### ASSIGNMENT:
Start at the line in the entries below that contains "Answer: magnetization M 0.17 μB/atom", stop at the line that contains "Q: What does HSE12s", and output exactly the lines in that span, both ends included.

### DATA:
****************
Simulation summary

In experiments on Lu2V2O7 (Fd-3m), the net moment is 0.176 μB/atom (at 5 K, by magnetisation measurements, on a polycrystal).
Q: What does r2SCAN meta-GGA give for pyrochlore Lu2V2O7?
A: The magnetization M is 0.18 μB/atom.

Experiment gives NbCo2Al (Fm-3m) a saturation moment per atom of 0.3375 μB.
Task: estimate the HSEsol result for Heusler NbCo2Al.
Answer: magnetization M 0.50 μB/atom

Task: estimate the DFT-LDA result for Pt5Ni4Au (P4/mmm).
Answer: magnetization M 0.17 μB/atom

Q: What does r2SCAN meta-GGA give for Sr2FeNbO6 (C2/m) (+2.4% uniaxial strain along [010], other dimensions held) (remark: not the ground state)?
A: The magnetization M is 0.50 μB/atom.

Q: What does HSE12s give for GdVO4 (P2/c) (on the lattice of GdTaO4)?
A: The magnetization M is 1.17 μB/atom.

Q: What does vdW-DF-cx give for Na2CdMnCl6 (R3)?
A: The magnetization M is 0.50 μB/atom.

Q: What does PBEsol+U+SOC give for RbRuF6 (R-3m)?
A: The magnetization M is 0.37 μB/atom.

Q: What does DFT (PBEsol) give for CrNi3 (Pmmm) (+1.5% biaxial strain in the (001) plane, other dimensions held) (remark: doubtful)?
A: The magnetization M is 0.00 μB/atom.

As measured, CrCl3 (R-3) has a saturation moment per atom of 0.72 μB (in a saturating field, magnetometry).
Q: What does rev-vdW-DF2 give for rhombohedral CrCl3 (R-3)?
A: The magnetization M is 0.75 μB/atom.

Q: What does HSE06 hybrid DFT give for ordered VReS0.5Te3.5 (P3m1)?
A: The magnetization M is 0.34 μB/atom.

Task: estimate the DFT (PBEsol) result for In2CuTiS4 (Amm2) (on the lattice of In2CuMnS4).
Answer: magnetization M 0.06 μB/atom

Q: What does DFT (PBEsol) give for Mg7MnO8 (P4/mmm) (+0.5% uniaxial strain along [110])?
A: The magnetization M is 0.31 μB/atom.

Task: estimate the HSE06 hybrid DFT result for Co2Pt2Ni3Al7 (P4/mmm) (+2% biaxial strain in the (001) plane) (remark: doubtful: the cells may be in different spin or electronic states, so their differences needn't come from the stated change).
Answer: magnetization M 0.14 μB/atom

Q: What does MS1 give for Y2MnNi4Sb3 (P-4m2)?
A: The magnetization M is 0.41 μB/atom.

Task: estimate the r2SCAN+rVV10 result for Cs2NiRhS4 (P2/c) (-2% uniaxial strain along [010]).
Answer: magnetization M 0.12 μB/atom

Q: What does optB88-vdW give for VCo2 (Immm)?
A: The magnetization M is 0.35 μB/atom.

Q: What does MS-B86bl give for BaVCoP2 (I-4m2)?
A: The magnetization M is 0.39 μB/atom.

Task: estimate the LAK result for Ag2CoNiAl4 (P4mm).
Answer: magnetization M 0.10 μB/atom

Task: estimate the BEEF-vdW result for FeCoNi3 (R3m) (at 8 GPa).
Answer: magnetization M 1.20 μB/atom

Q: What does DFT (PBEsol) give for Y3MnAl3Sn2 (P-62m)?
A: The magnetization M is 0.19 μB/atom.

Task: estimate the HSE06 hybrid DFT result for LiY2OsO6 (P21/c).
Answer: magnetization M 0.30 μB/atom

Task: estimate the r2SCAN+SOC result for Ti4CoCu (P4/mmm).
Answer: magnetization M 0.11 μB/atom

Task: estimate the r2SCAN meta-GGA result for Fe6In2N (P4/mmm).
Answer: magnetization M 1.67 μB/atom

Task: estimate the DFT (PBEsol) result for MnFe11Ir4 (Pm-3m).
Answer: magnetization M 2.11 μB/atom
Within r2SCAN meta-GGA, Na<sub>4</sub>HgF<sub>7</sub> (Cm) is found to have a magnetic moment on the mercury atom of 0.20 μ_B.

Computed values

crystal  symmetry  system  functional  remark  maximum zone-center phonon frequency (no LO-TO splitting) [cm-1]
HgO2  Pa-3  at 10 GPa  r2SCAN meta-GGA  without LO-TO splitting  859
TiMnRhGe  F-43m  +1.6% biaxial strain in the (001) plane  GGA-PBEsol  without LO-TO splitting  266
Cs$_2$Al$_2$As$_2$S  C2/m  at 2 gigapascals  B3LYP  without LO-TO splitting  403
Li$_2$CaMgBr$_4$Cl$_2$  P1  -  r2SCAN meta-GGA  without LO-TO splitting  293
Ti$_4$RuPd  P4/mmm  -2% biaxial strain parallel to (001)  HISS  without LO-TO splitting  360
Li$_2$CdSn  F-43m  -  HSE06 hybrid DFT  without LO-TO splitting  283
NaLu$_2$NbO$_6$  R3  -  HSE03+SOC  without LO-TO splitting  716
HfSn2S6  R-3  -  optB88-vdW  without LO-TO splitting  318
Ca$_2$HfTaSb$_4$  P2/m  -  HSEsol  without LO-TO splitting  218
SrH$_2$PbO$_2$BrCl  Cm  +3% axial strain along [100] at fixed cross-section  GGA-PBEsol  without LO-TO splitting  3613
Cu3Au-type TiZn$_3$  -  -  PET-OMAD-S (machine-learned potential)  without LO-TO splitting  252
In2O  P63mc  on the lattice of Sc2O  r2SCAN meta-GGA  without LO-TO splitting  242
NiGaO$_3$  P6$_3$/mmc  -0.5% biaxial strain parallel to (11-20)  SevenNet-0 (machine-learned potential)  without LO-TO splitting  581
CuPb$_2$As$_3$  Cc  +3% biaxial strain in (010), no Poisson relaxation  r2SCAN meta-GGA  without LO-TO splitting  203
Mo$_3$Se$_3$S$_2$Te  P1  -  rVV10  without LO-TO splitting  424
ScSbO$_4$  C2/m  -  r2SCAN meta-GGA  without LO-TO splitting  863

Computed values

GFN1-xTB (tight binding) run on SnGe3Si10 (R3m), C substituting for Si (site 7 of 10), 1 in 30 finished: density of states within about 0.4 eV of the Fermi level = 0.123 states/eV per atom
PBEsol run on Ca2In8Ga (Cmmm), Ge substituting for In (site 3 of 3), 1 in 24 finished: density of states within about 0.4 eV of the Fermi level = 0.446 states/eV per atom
****************
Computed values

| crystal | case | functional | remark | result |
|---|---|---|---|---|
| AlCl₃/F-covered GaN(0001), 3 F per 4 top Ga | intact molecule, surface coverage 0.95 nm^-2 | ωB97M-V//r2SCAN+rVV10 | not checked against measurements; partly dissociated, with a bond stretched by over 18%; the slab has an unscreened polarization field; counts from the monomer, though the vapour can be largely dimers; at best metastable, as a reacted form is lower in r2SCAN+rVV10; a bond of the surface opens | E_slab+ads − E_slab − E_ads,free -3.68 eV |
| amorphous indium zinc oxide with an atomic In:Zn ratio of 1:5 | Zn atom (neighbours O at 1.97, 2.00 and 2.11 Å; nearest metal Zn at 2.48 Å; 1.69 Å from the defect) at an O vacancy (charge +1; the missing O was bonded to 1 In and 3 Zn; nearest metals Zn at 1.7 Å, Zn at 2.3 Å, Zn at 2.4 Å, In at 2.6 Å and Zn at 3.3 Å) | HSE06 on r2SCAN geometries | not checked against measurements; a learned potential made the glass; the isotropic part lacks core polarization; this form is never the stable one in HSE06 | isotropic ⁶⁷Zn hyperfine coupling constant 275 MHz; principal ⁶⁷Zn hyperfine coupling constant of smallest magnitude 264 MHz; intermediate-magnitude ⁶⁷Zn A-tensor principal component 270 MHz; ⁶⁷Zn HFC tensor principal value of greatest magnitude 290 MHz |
****************
### YOUR RESPONSE:
Answer: magnetization M 0.17 μB/atom

Q: What does r2SCAN meta-GGA give for Sr2FeNbO6 (C2/m) (+2.4% uniaxial strain along [010], other dimensions held) (remark: not the ground state)?
A: The magnetization M is 0.50 μB/atom.

Q: What does HSE12s give for GdVO4 (P2/c) (on the lattice of GdTaO4)?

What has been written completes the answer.